Ella McCay Review

Director James L. Brooks returns to the big screen with a bland, saccharine dramedy.

Emma Mackey as Ella McCay in Ella McCay. Photo courtesy of 20th Century Studios

Ella McCay is a new dramedy from writer-director James L. Brooks, director of Terms of Endearment, Broadcast News, and As Good As It Gets, and his first film in 15 years. This film about family, responsibility, and doing the right thing is a dated bit of fluff that doesn’t compare to the filmmaker’s best work.

The film follows titular Ella McCay (Emma Mackey), an idealistic young woman who suddenly becomes governor of her state when her boss and mentor, the previous governor, gets sworn in as a presidential Cabinet member. Meanwhile, she wrestles with her family: her womanizing father (Woody Harrelson), who suddenly wants to make amends, and her agoraphobic brother (Spike Fearn), who is wrestling with a personal crisis. To make things worse, her jealous husband (Jack Lowden) threatens to cause things to spin out of control.

Emma Mackey as Ella McCay in Ella McCay. Photo courtesy of 20th Century Studios

This is a bland film. There are plot elements that could have come together into something better, but they’re wasted in this mediocre, feel-good movie. Based on my synopsis, I can imagine this as a compelling dramatic miniseries. The hopefulness of the material’s lighthearted execution here just feels saccharine.

The film is also tone-deaf to the current political moment; it feels like a fantasy. It’s out of touch with its oversimplified depiction of governance and relative political decency in a moment of weakness. Brooks doesn’t even have the courage here to name the state where the story takes place. If the movie was good enough, I could have forgiven this aspect, but it’s not.

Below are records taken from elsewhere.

Sc6GeTe3S2 (#2); ML-r2SCAN meta-GGA; formation energy with spin-orbit coupling -1.6 eV/atom
NiTe3 (#12); ML-r2SCAN meta-GGA; mean sound speed 1.7 km/s
HfZrPtAg (#38); ML-r2SCAN meta-GGA; states at the Fermi level 0.7 per eV per atom
AgMgGaTe3 (#20); ML-r2SCAN+rVV10; cohesive energy 3.1 eV/atom
ordered CaCu2As0.5P1.5 (#115); ML-r2SCAN meta-GGA; wavelength (dip in reflectance) 588 nm
LaPdCu4 (#216); ML-r2SCAN meta-GGA; interband ε2 (1 eV) 32
RhPd12Pt3 (P4/mmm); ML-r2SCAN meta-GGA; states at Fermi level 1.4 per eV per atom
V2CrCu6 (#12); ML-r2SCAN meta-GGA; density 8.1 g/cm³
MgMoS4 (#187), terbium replacing magnesium, growth conditions giving the lowest defect formation energy; ML-r2SCAN+rVV10 with HSE06 band edges (remark: further charges may be stable); formation energy with Fermi level at valence band top (charge +1) 0.6 eV
Bi2AlSe4Cl (C2/m); ML-r2SCAN+rVV10 shifted to the HSE06 gap; direct absorption at 589 nm 0 per μm
S8H4NbO4 (#13); ML-r2SCAN+rVV10; universal anisotropy index 3
BMoSb6 (#2); ML-r2SCAN meta-GGA; resistivity times mean free path 60 ×10⁻¹⁶ Ω m²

# Learned estimates of DFT results for materials that may not exist

ML-HSE06 run on BaBr₂·H₂O in Pnma finished: electronic contribution to the dielectric constant = 3.09
ML-HSE06 run on Rb5MnCuTeO9 in P1 finished: electronic contribution to the dielectric constant = 3.05
ML-r²SCAN run on Ag₂HfTeS₆ in R3 finished: electronic contribution to the dielectric constant from r2SCAN = 10.5
ML-HSE06 run on AlVSiBO₆ in Imm2 finished: electronic contribution to the dielectric constant = 3.16
ML-r²SCAN run on Zr13Cu4Sn3O34 in C2/c finished: electronic contribution to the dielectric constant = 5.18
ML-r²SCAN run on LiSiBO4 in P-1 finished: electronic contribution to the dielectric constant from r2SCAN = 2.64
ML-HSE06 run on InRe(PI₄)₂ in C2/m finished: electronic contribution to the dielectric constant = 6.28
ML-r²SCAN run on MgGa₂SnN₄ in Pmn2₁ finished: electronic contribution to the dielectric constant from r2SCAN = 5.56
ML-r²SCAN+U and HSE06 run on Pt(GaF₄)₂ in C2/c finished: electronic contribution to the dielectric constant = 2.34
ML-HSE06 run on Rb₂Cr₂O₇ in C2/c finished: electronic contribution to the dielectric constant = 2.66
ML-r²SCAN run on YMgFe₂O₆ in P1 finished: electronic contribution to the dielectric constant from r2SCAN = 8.2
ML-HSE06 run on Ba₆La₂In₄O₁₅ in Cc finished: electronic contribution to the dielectric constant = 3.90
ML-HSE06 run on NaSnI₃ in Pnma finished: electronic contribution to the dielectric constant = 5.19
ML-r²SCAN+rVV10 and HSE06 run on CdAlAsSe in Pmm2 finished: electronic contribution to the dielectric constant = 7.23
ML-HSE06, on the structure from r²SCAN run on Na4Ca2Zr7O18 in P-3 finished: high-frequency dielectric constant (HSE06) = 3.51
ML-HSE06 run on Ca₁₁Al₆CO₂₂ in P-1 finished: electronic contribution to the dielectric constant = 2.99
ML-r²SCAN run on Y₂ScAg₃Te₂O₄ in P3 finished: electronic contribution to the dielectric constant from r2SCAN = 7.65
ML-r²SCAN run on SrRhF₅ in C2/c finished: electronic contribution to the dielectric constant from r2SCAN = 2.70
ML-r²SCAN run on CdTeS₃ in P6₃ finished: electronic contribution to the dielectric constant = 7.03
ML-r²SCAN run on Al₆Zn₂CdSe₁₂ in P1 finished: electronic contribution to the dielectric constant from r2SCAN = 5.58
ML-HSE06 run on Pb₂TeO₅ in C2/c finished: electronic contribution to the dielectric constant = 4.89
ML-HSE06 run on P₃N₂O₁₀ in P-1 finished: electronic contribution to the dielectric constant = 2.47
ML-r²SCAN run on KRb₃AgCl₅ in Pccm finished: electronic contribution to the dielectric constant from r2SCAN = 2.48
ML-r²SCAN run on Zn₂SiO₄ in I-42m finished: electronic contribution to the dielectric constant = 3.05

Emma Mackey as Ella McCay in Ella McCay. Photo courtesy of 20th Century Studios

The performances are underwhelming, to say the least, but the actors didn’t have much to work with in the script. The stacked supporting cast is simply wasted. Actors that I usually love watching—Jamie Lee Curtis, Woody Harrelson, Ayo Edebiri, Rebecca Hall, Kumail Nanjiani—have little to do and deliver performances that are far below the quality of their usual output. The characters they play are broad caricatures that do little to sell the film’s emotional stakes.

I was hopeful going into Ella McCay, having seen none of the marketing material and only knowing the film was the return of James L. Brooks to the big screen. If you want to see his best work, avoid this and watch his movies from the 1980s and 1990s. Even today, those films don’t feel as dated as this one.

Ella McCay opens in theaters on December 12, 2025.